The Web was initially a Web of documents, documents
designed to be read by people. The companies that provided
the document management infrastructure for the Web, however,
were not the companies that had dominated traditional pre-web
document management (IBM/Lotus, Documentum, Filenet).
They were a new breed of company focused explicitly
on web-based access to documents — Inktomi and
Google.
Today corporations are moving their IT infrastructure onto
the Web. They are constructing SOA-based applications
that talk to one another across the Web. These applications
are not based on documents. They work with data. And
there are no people in the loop to interpret the data.
SOA applications need a standard for sending information
from one computer to another in a way that allows its
meaning to be understood by the receiving computer system.
Low-level, record-oriented standards like
SQL do not stand up to this requirement.
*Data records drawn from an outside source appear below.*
Crystal	Symmetry	Theory	Shear modulus [GPa]	Young's modulus [GPa]	measured
tetragonal CsCaFe4P4	P4/mmm	DFT (r2SCAN)	44	104	-
monoclinic PbSe3	P21/m	r²SCAN+rVV10	11	28	-
orthorhombic Hg4TeS3	Pmn21	DFT (r2SCAN)	13	37	-
tetragonal La3Ir2B2N3	I4/mmm	DFT (PBEsol)	76	201	-
Zr3N4	Pnma	DFT (r2SCAN)	97	250	Zr3N4 (Pnma): Young's modulus = 171.5 GPa (film, mean of five paired hardness and modulus readings)
monoclinic Zr3ZnGa3	C2/m	DFT (r2SCAN)	78	193	-
monoclinic AgCdInSe3	Cm	r²SCAN+rVV10	12	35	-
In2V2O7	Pnma	r²SCAN+U	80	214	-
PbFe3(PO4)(SO4)(OH)6	R3m	r²SCAN+U	47	115	-
Hf36SnSi17C18	P-6m2	DFT (r2SCAN)	114	280	-
monoclinic Al2Se2S	Cc	r²SCAN+rVV10	25	61	-
monoclinic platinum sesquisulfide	C2/m	r²SCAN+D4	25	65	-
Ni7SnGe12O32	Cm	r²SCAN+U	62	163	-
orthorhombic thorium digermanide	Cmmm	DFT (r2SCAN)	55	138	-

Too much of
the meaning of the data is only implicit in the column
headings, or worse, buried in the applications that use
the data.
During the mid-1990's the emergence of the Web drove standards for specifying the format of documents that were exchanged between people across the Web: HTML and XML. Now the Web is driving a new set of standards for specifying the meaning of data to be exchanged between computers across the Web: RDF and OWL.
The XML standard reached full W3C recommendation status in 1998. It has since become ubiquitous.
The OWL standard reached full W3C recommendation status in 2004, six years later. We think that it will become the base for a new generation of web-centric data management software over the 2005-2015 decade, paralleling XML's gradual take-over of web-centric document management in the 2000-2010 decade.
Just as document management for the Web came from new companies focused on how the qualifier ‘for the Web’ changed everything, so data management for the Web may come from new companies focused on how that qualifier changes everything for data management.
The query language for data in the Web will not be SQL. It may be a Google search bar — but that bar will be driven by an ontology-based understanding of what the question means, rather than by a set of key words.
If the question is, “Who will be to Oracle, what Google was to Documentum?”, we want the answer to be “DATA-GRID”.